Downtown Development Intiative: Feb. 12th’s Comments



Tonight’s vote is not about whether Chapel Hill is a town or a city or whether we need to vitalize Downtown or not. We know that Downtown needs help.

Tonight’s vote is simply about whether the RAM proposal is a good deal for the town’s citizens – both now and in the future….

After reviewing January’s proposal, reading 100’s of pages of confidential minutes, listening to hours of confidential negotiations, rereading all the published material on this project, it is quite clear that this is a
broken deal.

There are so many reasons to turn this deal down, so many, I’ll mention just a few:

Affordable housing is important in our community but affordable housing at any cost is not a good deal.

What kind of precedent does this community set when we spend $7.5 million housing cars at this facility and give property worth millions dollars to a developer so he can build million dollar condos – all so we can get 21 small units?

Council says that these units are sufficient for families but that assessment has not really been made.
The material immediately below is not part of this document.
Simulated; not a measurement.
{"formula": "RbGd3F10", "space_group": "P6_3mc", "property": "lattice thermal conductivity", "of": {"temperature_K": 600}, "method": {"name": "the phonons' Boltzmann equation with three-phonon, four-phonon and isotope scattering but none by spins, and wave-like tunnelling between branches, on forces from r²SCAN", "program": "The DFT code, phono3py 4.13 and FourPhonon 1.3, with our own scripts for the force constants", "known_error": "In our tests near 300 K, some in PBEsol, crystals that were too anharmonic for this method or had imaginary modes came out at 0.3 to 4 times the measured value."}, "notes": ["An element's sites are numbered in the order in which the structure lists them.", "Wavevectors q are in the reciprocal axes of the conventional cell.", "The remaining notes are on the crystal's structure and ground state.", "The gap of a halide in r²SCAN is typically 25 to 35% too narrow, by our tests.", "r²SCAN can choose the wrong magnetic order, or give one to a crystal that really has none."], "caution": "Some of these results are doubtful; see the notes after them.", "structure": {"cell": {"a": 8.334, "c": 13.619}, "sites": [["Rb", "2a", 0, 0, 0], ["Rb", "2b", "1/3", "2/3", 0.2528], ["Gd", "6c", 0.1741, 0.8259, 0.7466], ["Gd", "6c", 0.4939, 0.5061, 0.507], ["F", "2b", "1/3", "2/3", 0.4617], ["F", "2b", "1/3", "2/3", 0.7956], ["F", "6c", 0.1103, 0.8897, 0.2133], ["F", "6c", 0.1842, 0.8158, 0.5709], ["F", "6c", 0.222, 0.778, 0.0442], ["F", "6c", 0.4807, 0.5193, 0.682], ["F", "12d", 0.0028, 0.3373, 0.8767]], "relaxed_in": "r²SCAN", "starting_structure": "a measured one from the Crystallography Open Database"}, "values": {"conductivity_W_per_m_K": null}, "ground_state": {"method": "r²SCAN", "program": "dft", "energy_above_hull_meV_per_atom": 0, "magnetic_order": "antiferromagnetic", "kind_of_order_is_decided_in_this_method": false}, "notes_on_the_results": {"notes": ["The conductivity isn't settled, since at 600 K the calculated widths of its phonons are on average 8.7% of their frequencies, and we trust this perturbation theory only up to 8%. The fitted force constants give no imaginary phonon.", "The solution itself came to 1.01 W/(m K), as a mean over directions. That and the figures below may be far off, and count as no values. In our tests, crystals that were too anharmonic mostly came out at 0.4 to 0.9 times their measured conductivities, but CuI at 4 times. The force constants were fitted to the forces in 26 randomly displaced supercells, with Born charges found by perturbation theory with PBEsol, on the crystal as relaxed in that.", "By direction, the solution came to 1.02 W/(m K) in the plane of a and b, and 0.99 along c.", "The forces are those of the antiferromagnetic state that was calculated, at 0 K. Its spins then have less symmetry than the crystal, so the fit averages the force constants over their domains, and misses the harmonic forces by 0.1%. Heat that the spins carry is left out, and so is their scattering of phonons. That scattering would lower the lattice's part, above all where the spins are disordered. In our test at 300 K, MnF₂, MnO and MnTe, and NiO and Fe₂O₃ with a U, came out at 0.7 to 1.4 times their measured conductivities, but Cr₂O₃ at 3.4 times.", "The heat capacity is 2.74 MJ/(m³ K). In displacements as large as classical thermal motion's, the cubic forces are 26% of the harmonic ones. The strongest bonds set that figure, which says little of a loosely held atom. Over all the modes, most of which carry little heat, the phonons' widths are on average 8.7% of their frequencies. Four-phonon collisions make 23% of the scattering of those that carry the heat.", "Half of the heat is carried by phonons below 36 cm⁻¹, and nine tenths below 91, in a spectrum that reaches 523. Half is carried by free paths of over 12 nm, in modes that hold 0.39% of the heat capacity. Half is carried by phonons that are faster than 2.2 km/s, and half by those that live longer than 5.3 ps. These medians follow whichever modes still carry the heat, so more scattering can raise them.", "By frequency, in steps of 25 cm⁻¹ from zero, the shares of the heat are 26, 53, 8, 4, 2, 1, 1, 1 and 1%, with 4% above 225. By branch, counted from the lowest at each wavevector, the first 6 carry 27, 36, 11, 3, 4 and 1%, and the other 162 together 20%.", "These are the 8 modes with the largest shares of the heat on this mesh of 75 wavevectors, each with its number of equivalent wavevectors, its frequency, speed and lifetime, and their joint share: branch 2 at q = (1/5, 0, 1/3), ×12, 32 cm⁻¹, 2.5 km/s, 7.5 ps, 12.8%; branch 2 at q = (1/5, 0, 0), ×6, 23 cm⁻¹, 2.3 km/s, 11 ps, 9.2%; branch 1 at q = (1/5, 0, 0), ×6, 22 cm⁻¹, 2.2 km/s, 11 ps, 9.1%; branch 3 at q = (1/5, 0, 0), ×6, 43 cm⁻¹, 4.1 km/s, 3.0 ps, 8.2%; branch 1 at q = (1/5, 0, 1/3), ×12, 30 cm⁻¹, 2.2 km/s, 6.0 ps, 8.0%; branch 2 at q = (1/5, 1/5, 1/3), ×12, 43 cm⁻¹, 2.0 km/s, 4.5 ps, 4.1%; branch 2 at q = (0, 0, 1/3), ×2, 19 cm⁻¹, 2.2 km/s, 14 ps, 3.8%; branch 1 at q = (0, 0, 1/3), ×2, 19 cm⁻¹, 2.2 km/s, 14 ps, 3.8%. The modes nearest Γ also stand for the longer waves that the mesh misses, so their shares, and those of the lowest frequencies, depend on the mesh. The four-phonon rates are sampled at random, so the lifetime and share of a mode that is scattered mostly that way can be far off.", "It would be 19% higher without four-phonon scattering, 1% higher with one isotope of each element, and the same by relaxation times, which treat every collision as resisting the flow. Tunnelling between modes gives 55% of it, or 0.55 W/(m K), which is left out of the shares of the heat above. Our own correction for the longest sound waves, which phono3py's mesh samples poorly, gives 11% of the conductivity. In grains of 100 nm, whose walls scatter every phonon, it is 0.95 W/(m K), or 94% as much. That includes 0.56 W/(m K) of tunnelling, which was calculated again with the walls' scattering added to the modes' widths. Of the heat in those grains, tunnelling aside, half is carried below 40 cm⁻¹ and nine tenths below 106, and the lowest three branches carry 70%. With tunnelling, the conductivity within such a grain is 0.96 W/(m K) along a, 0.96 along b and 0.92 along c. Tunnelling isn't calculated again for the mean values without four-phonon scattering and with one isotope of each element, but is held at 0.55 W/(m K).", "By the fitted force constants, the lowest optical mode at Γ is 40 cm⁻¹, moving the atoms mostly perpendicular to c, with 53% of its kinetic energy on F (48% on F7) and 47% on Gd (33% on Gd2 and 14% on Gd1); and the lowest mode of the waves that double the cell, at A, is 28 cm⁻¹, moving the atoms mostly perpendicular to c, with 62% of its kinetic energy on Gd (35% on Gd2 and 27% on Gd1), 24% on F and 14% on Rb. Under 40 cm⁻¹ the fit can be off by tens of cm⁻¹, and can hide a weak instability. A mode can be low because its atoms are heavy, so these shares needn't show which atom is held most loosely.", "At 600 K its phonons are strongly damped. Heat then also shifts their frequencies, which is left out, and can change the value by a third or more.", "A separate calculation of its harmonic spectrum, by frozen waves, found no imaginary mode at its own wavevectors.", "The remaining notes are on the crystal's structure and ground state.", "The magnetic order is undecided, since the lowest states are too close to rank with confidence."]}, "run_times": {"this_property": ["Drawing of randomly displaced supercells: 7 s on 4 vCPUs (Intel Xeon).", "r²SCAN single point, 30 runs (spin-polarised): from 49 s (224 atoms, 1 k-point) to 6.7 min (280 atoms, 4 k-points) on 16 vCPUs, summing to 58 min.", "PBEsol single point, 2 runs (56 atoms, spin-polarised): 29 s (18 k-points) and 99 s (75 k-points) on 16 vCPUs (AMD EPYC).", "PBEsol relaxation (56 atoms, 18 k-points, spin-polarised, 5 steps): 43 s on 16 vCPUs (AMD EPYC).", "PBEsol single point with band energies, 2 runs (56 atoms, 75 k-points, spin-polarised): 2.1 min (bands at 30 k-points) and 4.1 min (bands at 72 k-points) on 16 vCPUs (AMD EPYC).", "PBEsol DFPT permittivity and Born charges with their ground state (56 atoms, 18 k-points, further k-points of its own for the field's response, spin-polarised): 4.1 min on 16 vCPUs (AMD EPYC).", "phono3py and FourPhonon, phonon Boltzmann transport with three-phonon scattering and randomly sampled four-phonon processes, after a fit of force constants to given forces (56 atoms, 75 three-phonon q-points): 6.0 min on 16 vCPUs (AMD EPYC).", "Together these used 21 vCPU-hours."]}}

We don’t know the economic viability of units where folks have to park off-site when their neighbors don’t…. Or can only park between 6pm and 6am. How family friendly is that?

And the %1.5 condo fee cap sounds so alluring but it makes up a significant chunk of qualifying tenants monthly income.

The $7.5 million would be better invested in strengthening existing neighborhoods and building affordable housing units more akin to what we KNOW our citizens desire.

Council continues to celebrate the %1 Art funding going to an out-of-state artist for a centerpiece who’s public usage has not been clearly defined. Nearly a year after I first asked, I still don’t know if my 10 year-old son or his friends will be trespassed off the property for dangling their feet in the fountain.

And why is it that the lions share of this public investment isn’t going to structural improvements in our local art’s scene? Why not provide an on-site arts space? For that matter, why aren’t the taxpayers getting on-site play structures, public bathrooms, drinking fountains.

The pretense that this development improves our transit picture is disturbing.

Without sufficient walkable living infrastructure – grocery stores, parks, schools, jobs – the tenants of this building will inevitably make car trips – maybe as many as a typical resident.

Why no anchoring grocery store? Why no commercial office space for jobs? And why no discussion of incorporating the planned Downtown transit transfer station?

LEED certification is a minimal requirement for today’s sustainable buildings. The lack of a firm commitment for energy reductions in the design and operation of this building is just not acceptable. We know, with better accuracy than RAM showed in forecasting construction cost increases, the trend line for energy costs is only up. Energy efficiency is more than saving money – it is about doing the right thing.

How will Chapel Hill claim moral leadership on environmental issues when our Council approved, financed, built an environmentally sub-par project?

Approval of the initial stages of Carolina North is coming soon. How can our Council demand the highest caliber of environmentally sound development from UNC when they won’t practice what they preach?

You need to walk the talk…

As Council member Kleinschmidt asked, without the carrot of Lot #5, can we ever get a good deal on re-development of Wallace Deck? You know the answer – it will be from difficult to nearly impossible. Will we have to sell the Wallace Deck to get redevelopment? My guess is yes.

Finally, what about the pure bread-n-butter of paying for this project?

Tonight’s coversheet claims we will see significant property and other tax revenues. It also claims a %43 increase in parking revenue. Yet, as we’ve seen, just over the last 9 months, this projects economic projections have been seriously flawed – flawed to the point of losing half the original projects scope. Add to that the public investment increasing 15-fold. Where is the business-like certainty? What proof the return on public investment exceeds the cost of services?

This is a broken project. If Council approves it, please, please, don’t expedite the special use permit.

The public is still coming to terms with the wild shifts in this projects scope and cost – please give them the courtesy of a reasonable time to review what will be the most significant public investment of the next decade.